Title VII, constructive discharge, promotion, reasonable expectations, unfair work conditions, discrimination, denial of promotion, backpay, reinstatement, resignation, discharge

Abstract

The constructive discharge rule states that if intolerable working conditions associated with the employer's discrimination force the employee to resign, then the employee will be considered to have been "constructively" discharged on the date of resignation. The employee will be treated as if he or she had been fired by the employer and therefore is eligible for remedies traditionally associated with wrongful termination, such as reinstatement and backpay past the date of "discharge." If the employee has not been constructively discharged, then under the general rule the employee will only be entitled to preresignation backpay.
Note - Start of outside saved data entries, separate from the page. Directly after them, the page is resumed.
Computed values

We ran DFT (LDA) on VS2H (R3m) and found that its hole mass (harmonic mean over directions) is 2.208 m_e, its shear modulus (Hill average) is 42.47 GPa, its Young's modulus (Hill average) is 103.4 GPa, its elastic constant C11 is 249.6 GPa and its elastic constant C12 is 74.21 GPa.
Computed values

1. CoNi₃Cu₄ (space group Fmm2): PBEsol formation energy 0.10 eV atom⁻¹
2. ScGeSe₃ (space group Cmc2₁): rVV10 formation energy -0.90 eV atom⁻¹
3. VPt4S3Se7 (space group Cm): r2SCAN (remark: doubtful: it includes the strain energy of another functional's geometry) formation energy -0.50 eV atom⁻¹
4. V₂CuGa (space group P2₁/m): HSE06 formation energy -0.16 eV atom⁻¹
5. Cu₂ZrSTe₂ (space group C2/m): LDA (remark: doubtful: it includes the strain energy of another functional's geometry) formation energy -0.65 eV atom⁻¹
6. TaWCr₂ (space group P4/mmm): PBEsol formation energy -0.02 eV atom⁻¹
7. MnCu₄In (space group P6₃mc): r2SCAN formation energy -0.07 eV atom⁻¹
8. Sc₅ZrRh₄ (space group P4/mmm): r2SCAN+SOC (remark: doubtful: it includes the strain energy of another functional's geometry) formation energy -0.85 eV atom⁻¹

Computed values

monoclinic Zn3Si2GeP6 in C2, #5
functional: HSE06
average nearest-neighbor distance around Ge (CN = 4): 2.357 Å
average nearest-neighbor distance around Si (CN = 4): 2.278 Å

rhombohedral LaIrAs2 in R-3m, #166
functional: TM
volume per atom: 20.0 A^3/atom

trigonal Hf2Ta3VC6 in P3m1, #156
functional: HSE06
ΔEf: -0.81 eV atom⁻¹

Pd in Fm-3m, +1.6% biaxial strain in the (110) plane, other dimensions held
functional: GFN1-xTB (tight binding)
elastic strain energy: 8.217 meV atom⁻¹
average in-plane normal stress (+ tensile, − compressive): 4.548 GPa

trigonal CaScCu2Ge2 in P-3m1, #164
functional: LDA
lowest q = 0 optical phonon frequency ν_opt (minus sign if imaginary): 51.94 cm-1

hexagonal Ti2PtPdGa2 in P-6m2, #187
functional: r²SCAN-L
calculated band gap: 0.00 eV

Ti2CuIn in P4/mmm
functional: r2SCAN
remark: doubtful: it includes the strain energy of another functional's geometry
ΔEf: -0.17 eV atom⁻¹

rhombohedral HfSnPtSe6 in R3, #146
functional: r²SCAN+D3(BJ)
calculated minimum direct band gap: 1.399 eV

monoclinic NaRbBi2O4 in C2, #5
functional: M06-HF
calculated minimum direct band gap: 9.131 eV

orthorhombic AgZnIn2 in Amm2, #38
functional: r2SCAN
density of states N(E) averaged over approximately EF ± 0.2 eV: 0.302 states/eV per atom
average Fermi velocity: 12.26 10⁵ m/s
direction-averaged ωp: 8.264 eV
bulk resistivity × MFP, directional mean: 9.963 10⁻¹⁶ Ω m²

tetragonal Co2Pt8ZnCd in I4/mmm, #139, at 10 GPa
functional: PBEsol+DMFT
largest long-lived d-shell local moment in the paramagnetic state: 1.530 μB
largest unscreened (instantaneous) d-shell local moment: 1.908 μB
QP mass enhancement: 2.686

orthorhombic Ru3CN2 in Amm2, #38
functional: PET-OMat-S (machine-learned potential)
ΔEf: 0.66 eV atom⁻¹

cubic Mg6TlGaN in F-43m, #216
functional: PBEsol
bulk modulus B0: 54 GPa

tetragonal Ag2CdSiTe4 in I-42m, #121
functional: PET-MAD-S 1.6+D3(BJ) (machine-learned potential)
volume per atom: 31.0 A^3/atom

tetragonal Zr3GeO8 in I-42m, #121, +2% biaxial strain in the (110) plane, other dimensions held
functional: r2SCAN
elastic strain energy: 12.48 meV atom⁻¹
average in-plane normal stress (+ tensile, − compressive): 8.609 GPa

trigonal Ca2PI in P-3m1, #164
functional: PBEsol
electron band mass: 0.60 m₀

First-principles data

RbNaIn4 (P6/mmm) was studied in r2SCAN meta-GGA, where its mean Rb Bader volume equals 31.9 Å^3, its mean Na Bader volume equals 9.8 Å^3 and its mean In Bader volume equals 37.8 Å^3. Ti3ZnAl (Cmcm) was studied in r2SCAN meta-GGA, where its mean Ti Bader volume equals 14.1 Å^3, its mean Zn Bader volume equals 20.2 Å^3 and its mean Al Bader volume equals 18.3 Å^3. Cr4Al13Si4 (F-43m) was studied in r2SCAN meta-GGA, where its mean Cr Bader volume equals 18.9 Å^3, its mean Al Bader volume equals 11.9 Å^3 and its mean Si Bader volume equals 22.0 Å^3. MgSi (Pnma) was studied in r2SCAN meta-GGA, where its mean Mg Bader volume equals 6.8 Å^3 and its mean Si Bader volume equals 30.9 Å^3. CuCo (R-3m) was studied in r2SCAN meta-GGA, where its mean Co Bader volume equals 10.9 Å^3 and its mean Cu Bader volume equals 11.2 Å^3. Cs$_2$SF$_6$ (P-3m1) was studied in r2SCAN meta-GGA, where its mean Cs Bader volume equals 33.4 Å^3, its mean S Bader volume equals 8.0 Å^3 and its mean F Bader volume equals 15.2 Å^3. Cs2RhU3O12 (R-3m) was studied in r2SCAN meta-GGA, where its mean Cs Bader volume equals 39.8 Å^3, its mean Rh Bader volume equals 10.7 Å^3, its mean U Bader volume equals 14.3 Å^3 and its mean O Bader volume equals 15.7 Å^3. NiTeSe$_4$ (C2/m) was studied in r2SCAN+rVV10, where its mean Ni Bader volume equals 10.8 Å^3, its mean Te Bader volume equals 22.0 Å^3 and its mean Se Bader volume equals 25.9 Å^3. Within r2SCAN+U, AmNpO$_3$ (Pnma) is found to have a mean Np Bader volume of 16.7 Å^3, a mean Am Bader volume of 20.3 Å^3 and a mean O Bader volume of 13.8 Å^3. Within r2SCAN meta-GGA, Rh$_2$V$_3$ (I4/mmm) is found to have a mean V Bader volume of 11.1 Å^3 and a mean Rh Bader volume of 17.1 Å^3. Re$_2$O$_{13}$S$_2$ (Pbcm) was studied in r2SCAN+rVV10, where its mean Re Bader volume equals 9.4 Å^3, its mean S Bader volume equals 3.6 Å^3 and its mean O Bader volume equals 14.4 Å^3. Within r2SCAN meta-GGA, AuAg$_5$Y$_6$ (Cmmm) is found to have a mean Y Bader volume of 16.9 Å^3, a mean Ag Bader volume of 29.8 Å^3 and a mean Au Bader volume of 33.2 Å^3.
1. Fe2Ni5Cu in I4/mmm: r²SCAN mean Bader basin volume V_Bader of Fe 10.3 Å³, mean Bader basin volume V_Bader of Ni 11.3 Å³, mean Bader basin volume V_Bader of Cu 10.9 Å³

Crystal; Space group; Functional; Calculated bandgap energy [eV]; lab value
ordered In0.5Ga1.5O3; R3m; HSE06+D3; 3.60; In0.5Ga1.5O3 (alloy): band gap 4.55 eV (PLD film)
La16In14SnRuO48; P-1; HSEsol; 2.09; -
CaBeSi2S6; P1; r²SCAN+rVV10; 3.13; -
GdLuAcO3N; Pnma; r²SCAN; 1.77; -
BiAl3Te6; P-31m; DD-r²SCANH with spin-orbit coupling; 1.28; -
Ba24Zr3TcO31F; P4mm; HSE; 2.28; -
RbLaO2; R-3m; HSE; 4.85; -
HgIn2SiSe4S2; P-4; HSE; 1.63; -
Rh2CoSi; Fm-3m; r²SCAN; 0.00; -
Ca2BeN2; I4/mmm; HSE; 2.00; -
Al3VO6; C2/c; r²SCAN+U; 1.77; -
Li3CuO3; P42/mnm; HSE; 2.60; Li3CuO3 (phase not stated): band gap 0.88 eV (298 K, n-type)
FeCo3Ge4; R3; r²SCAN; 0.00; -
Pb2BeSi2O7; C2/c; HSE; 4.51; -
GdWN3; Pna21; r²SCAN; 1.41; -
KCu3S2; Fd-3m; r²SCAN+rVV10; 1.77; KCu3S2 (C2/m): band gap 1.46 eV (powder, UV-vis absorption)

When neutral In_{i} in SnInY4C2 (P-6m2, No. 187) (32-atom cell, from the pure elements) is calculated with r²SCAN+rVV10+SOC (remark: doubtful: it includes the strain energy of another functional's geometry), the E_form is -0.9 eV.
When IrCs2ClBr5 (I4mm, No. 107) is calculated with BEEF-vdW, the magnetic moment is 0.1 μB/atom.
We ran r²SCAN on Sn8Au2NiCo (I4/mmm, No. 139) and found that its density is 9.033 g/cc, its ⟨dNN⟩ is 2.743 angstrom, its unit-cell edge length a is 6.363 angstrom, its length of lattice vector c is 13.27 angstrom, its average nearest-neighbor distance around Ni (CN = 8) is 2.728 angstrom and its average nearest-neighbor distance around Co (CN = 8) is 2.716 angstrom.
When the ZnFe8 (110) surface (I4/mmm, No. 139) (11.9 Å film) is calculated with HSE, the magnetic moment is 2.6 μB/atom.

With DFT (r2SCAN), we obtain for WCrMo8 (No. 2) a V/N of 15.3 Å3/atom. Calculations on Sc4Se3SCl4 (Fmm2) (+1% biaxial strain in the (001) plane) with HSE06+D3(BJ) yield a V/N of 23.6 Å3/atom.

First-principles data

At the PBEsol level, a neutral F vacancy in BaBe2ZnB2O6F2 [P-3] (42-atom cell) shows a computed widest band gap in the vicinity of the Fermi level of 3.612 eV and a computed E_LUMO − E_HOMO of 0.750 eV.
According to HSE06, the (112̄0) surface plane of NiTe (nickel(II) telluride) [#160] (5.2 Å film) (remark: doubtful: it includes the strain energy of another functional's geometry) has a surface energy σ of 0.41 J m-2.
According to LDA, the (010) surface of VMoAs4 [Cm] (6.5 Å film) has a density of states N(E) averaged over approximately EF ± 0.2 eV of 0.474 states/eV per atom.
At the BEEF-vdW level, the (110) surface of TiVFeCo [F-43m] (6.1 Å film) shows a magnetic moment of 0.07 μB per atom.
At the HSE06 level, Sn₂CdPb₃Se₆ [#1] shows a computed widest band gap in the vicinity of the Fermi level of 0.763 eV and a computed E_LUMO − E_HOMO of 0.763 eV.
According to r2SCAN, PdPt₂Ni₂Ru [#119] (remark: doubtful) has a ΘD (elastic) of 348.2 K.
Experimentally, Bi2Te1.5S1.5 (alloy, R-3m) has a band gap of 0.2 eV (ARPES at 10-80 K). According to r2SCAN50, Bi4S3Te3 [Cm] has a computed E_gap of 2.22 eV.
At the rSCAN level, Ti substituting for Cd in wurtzite CdSe [P63mc] (25% Ti) shows a total spin moment ms of the cell of 1.98 μ_B and a max. atomic spin moment ms of 1.407 μ_B.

In examples similar to this one, the courts have taken the position that a discriminatory failure to promote, without more, does not amount to a constructive discharge and thus does not warrant postresignation backpay. However, a few recent denial of promotion cases have begun to ease the restrictions on postresignation relief engendered by the constructive discharge rule. While application of the traditional constructive discharge rule can lead to unfair results under Title VII, recent cases have begun to recognize that where opportunities for promotion and advancement have been frustrated to an intolerable degree, the constructive discharge rule should not preclude postresignation relief. Instead, reasonable expectations analysis advances the statutory purposes of Title VII more readily than does the traditional constructive discharge rule and thus is the more appropriate standard.